Here’s the part of the script that reads the htaccess in, inserts the generated rules between those markers and writes the result back out to .htaccess
. Note that the File.open("source/.htaccess",'r')
needs to be modified if your htaccess exists in a folder other than “source”. This should be defined within the WordPressImporter class.
def process_redirects
$stderr.puts "Processing redirects"
content = []
File.open("source/.htaccess",'r') do |f|
content = f.read.split(/\#===== PAGE REMAPS/)
end
before = ''
after = ''
if content.length == 2
before = content[0]
elsif content.length == 3
before = content[0]
after = content[2]
end
File.open("source/.htaccess", 'w+') do |f|
f.puts(before)
f.puts("#===== PAGE REMAPS")
@redirects.each { |redirect|
f.puts("RewriteRule #{redirect['source']} #{redirect['target']} [R=301,L]")
}
f.puts "#===== PAGE REMAPS"
f.puts after
end
end
Now just run the process_redirects
function right after the process
function and — if you hacked it all together properly — you should get an .htaccess
file with all of your old links mapped to new ones. I highly recommend testing it on a local server before deploying anything.
Double checking
You can use a sitemap from your old site to check against the new site for missing links and repair and redirect them as needed. Here’s a basic script which may require some adjustment. Run it with sitemapchecker.rb yourstagingsite.com http://yourwordpresssite.com/yoursitemap.xml
. If you do happen to use this and you have a large site, let me know. I have a version with progress meters…
#!/usr/bin/env ruby
# sitemapchecker.rb
# Brett Terpstra 2013, no rights reserved
require 'rexml/document'
require 'net/http'
require 'uri'
def get_xml(url)
if File.exists?(url)
f = File.open(url,'r')
res = f.read
f.close
else
url = "http://" + url unless url =~ /^https?:\/\//
res = Net::HTTP.get_response(URI.parse(url)).body
end
res
end
def test_url(url)
res = Net::HTTP.get_response(URI.parse(url))
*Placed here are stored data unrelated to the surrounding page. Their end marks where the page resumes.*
We ran r2SCAN+D3(BJ) on Ga<sub>3</sub>In<sub>3</sub>S<sub>2</sub>Se<sub>4</sub> (space group Cm) (-1% strain applied along the [100] axis) and found that its volume is 26 Å³/atom.
When Co<sub>3</sub>RuSi<sub>4</sub> (space group R3) (biaxial ε<sub>∥</sub> = +3%, (10-10) plane) is calculated with MACE-MPA-0 (machine-learned potential), the volume is 12 Å³/atom.
When ordered Sn<sub>2.5</sub>Ge<sub>1.5</sub>Pb (space group Cm) is calculated with revTPSS, the volume is 32 Å³/atom.
We ran vdW-DF-C09 on As<sub>2</sub>Ni<sub>3</sub>Pt<sub>3</sub> (space group P-4m2) and found that its volume is 14 Å³/atom.
When Bi<sub>2</sub>CuMgSr (space group P3m1) is calculated with LAK, the volume is 31 Å³/atom.
We ran PET-OMat-S (machine-learned potential) on ordered Mg<sub>0.25</sub>Zn<sub>0.75</sub>O (space group R3m) (+1% strain applied along the [1-100] axis) and found that its volume is 12 Å³/atom.
When Au<sub>2</sub>NiPdSn<sub>4</sub> (space group P-3m1) is calculated with DFT (PBE), the volume is 21 Å³/atom.
When ordered Zr<sub>0.25</sub>Ti<sub>0.75</sub>N (space group R-3m) (biaxial ε<sub>∥</sub> = +0.8%, (0001) plane) is calculated with MACE-MPA-0 (machine-learned potential), the volume is 10 Å³/atom.
We ran r2SCAN meta-GGA on C<sub>5</sub>Si<sub>4</sub>Ta (space group P3m1) (biaxial ε<sub>∥</sub> = -0.75%, (0001) plane) and found that its volume is 11 Å³/atom.
We ran GFN1-xTB (tight binding) on B<sub>4</sub>N<sub>3</sub>P (space group P-6m2) (remark: doubtful: it relaxed to a cell whose proportions differ from the given one's by over 8%) and found that its volume is 10 Å³/atom.
When Bi<sub>4</sub>CaCr<sub>2</sub>Sr (space group P4mm) is calculated with DFT-LDA (remark: not the ground state; doubtful), the volume is 26 Å³/atom.
We ran revPBE on NiCuSi4 (space group P4/mmm) (at 6 GPa) and found that its volume is 14 Å³/atom.
When In2GaAlP4 (space group No. 160) (uniaxial strain ∥ [11-20]: +1.2%) is calculated with DFT (PBE), the volume is 24 Å³/atom.
When La<sub>2</sub>Na<sub>2</sub>O<sub>10</sub>Zr<sub>3</sub> (space group I4/mmm) is calculated with SevenNet-l3i5+D3(BJ) (machine-learned potential), the volume is 15 Å³/atom.
When HfO<sub>2</sub> (space group P6<sub>2</sub>22) is calculated with DFT (PBEsol), the volume is 24 Å³/atom. In the lab, HfO2 (P21/c) shows a volume of 11.53 Å³/atom (diffraction).
When 2H delafossite AlCuO<sub>2</sub> is calculated with DFT-LDA, the volume is 10 Å³/atom. In experiments on AlCuO2 (P63/mmc), the volume is 9.99 Å³/atom (diffraction).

res.nil? ? "FAILURE" : res.code
end
def check_sitemap(target_domain,sitemap)
target_domain.gsub(/^https?:\/\//,'')
results = []
doc = REXML::Document.new(get_xml(sitemap))
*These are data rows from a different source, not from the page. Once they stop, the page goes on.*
Simulation summary

With r²SCAN, we obtain for NiAs-type ScTe [P63/mmc] (+3% uniaxial strain along [11-20]) a crystallographic density Dx of 5.514 g/cc, an average nearest-neighbor distance ⟨dNN⟩ of 2.951 Å, a distance from tellurium to the closest atom in its first coordination shell of 2.951 Å and a longest Te–neighbour distance in the first coordination sphere of 2.968 Å. Experiment gives unstrained ScTe (hexagonal, P63/mmc) a density of 5.65 g/cm³ (298 K).

Calculations on TaSbV2O10 [Amm2] with r²SCAN yield a crystallographic density Dx of 4.408 g/cc, an average nearest-neighbor distance ⟨dNN⟩ of 1.779 Å, an a of 6.835 Å, a lattice constant b of 6.874 Å, a lattice constant c of 9.052 Å and an average Sb-site bond length (5 nearest neighbors) of 1.933 Å.

Calculations on hexagonal VIrNi [P6_3/mmc] with r²SCAN yield a crystallographic density Dx of 13.36 g/cc, an average nearest-neighbor distance ⟨dNN⟩ of 2.439 Å, an a of 4.061 Å, a lattice constant c of 5.254 Å and an average Ni-site bond length (11 nearest neighbors) of 2.583 Å.

With r²SCAN, we obtain for rhombohedral ordered Mg0.6Zn0.4Se0.4Te0.6 [R3m] a crystallographic density Dx of 4.285 g/cc, an average nearest-neighbor distance ⟨dNN⟩ of 2.601 Å, an a of 4.322 Å, a lattice constant c of 53.49 Å and an average Mg-site bond length (4 nearest neighbors) of 2.698 Å.

With r²SCAN, we obtain for orthorhombic AgBiSF2 [Cmcm] a crystallographic density Dx of 6.557 g/cc, an average nearest-neighbor distance ⟨dNN⟩ of 2.352 Å, an a of 3.831 Å, a lattice constant c of 7.288 Å and an average F-site bond length (10 nearest neighbors) of 2.851 Å.

Calculations on trigonal ordered Sr0.5Ca0.5AuSn [P-3m1] with r²SCAN yield a crystallographic density Dx of 8.230 g/cc, an average nearest-neighbor distance ⟨dNN⟩ of 2.966 Å, an a of 4.802 Å, a lattice constant c of 7.668 Å and an average Sn-site bond length (3 nearest neighbors) of 2.775 Å.

Calculations on tetragonal ZrPt5As [P4/mmm] with r²SCAN yield a crystallographic density Dx of 16.28 g/cc, an average nearest-neighbor distance ⟨dNN⟩ of 2.642 Å, an a of 4.030 Å, a lattice constant c of 7.173 Å and a Pt-site bond distance averaged over the first neighbor shell of 2.827 Å.

Calculations on tetragonal AuCuAsO4 [I-4] with r²SCAN yield a crystallographic density Dx of 7.245 g/cc, an average nearest-neighbor distance ⟨dNN⟩ of 1.837 Å, an a of 5.706 Å, a lattice constant c of 5.624 Å and an average Au-site bond length (4 nearest neighbors) of 2.306 Å.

raise "Error parsing #{sitemap}" unless doc
urls = doc.get_elements("urlset/url")
urls.each { |url|
target = url.elements['loc'].text
parts = target.match(/^(https?:\/\/)?([^\/]+)?(.*)$/)
prefix = parts[1] || "http://"
target = "#{prefix}#{target_domain}#{parts[3]}"
res = test_url(target)
results << { 'url' => target, 'result' => res }
}
outfile = "sitemap_check_#{target_domain}_#{Time.now.strftime('%m-%d-%Y')}.txt"
$stderr.puts "Writing results to #{outfile}"
File.open(outfile,'w') do |f|
results.each { |res|
f.puts %Q{#{res['result']}\t#{res['url']}}
}
end
end
if ARGV.length < 2
puts "This script pulls an existing sitemap, remaps urls to a new domain,"
puts "and checks to see if they exist at the new location."
puts
puts "The first argument should be the new domain to test on, followed by"
puts "a filename or web url for the current sitemap (multiple allowed)."
puts
puts "A file titled \"sitemap_check_[yourdomain]_date.txt\" will be output"
puts "in the current directory. I know, I should make that a CLI option. Whatever."
puts
puts "> #{File.basename(__FILE__)} stage.yoursite.com http://yoursite.com/yoursitemap.xml"
else
target_domain = ARGV[0]
ARGV.shift
ARGV.each { |smap|
check_sitemap(target_domain,smap)
}
end
Hope somebody finds all of this useful.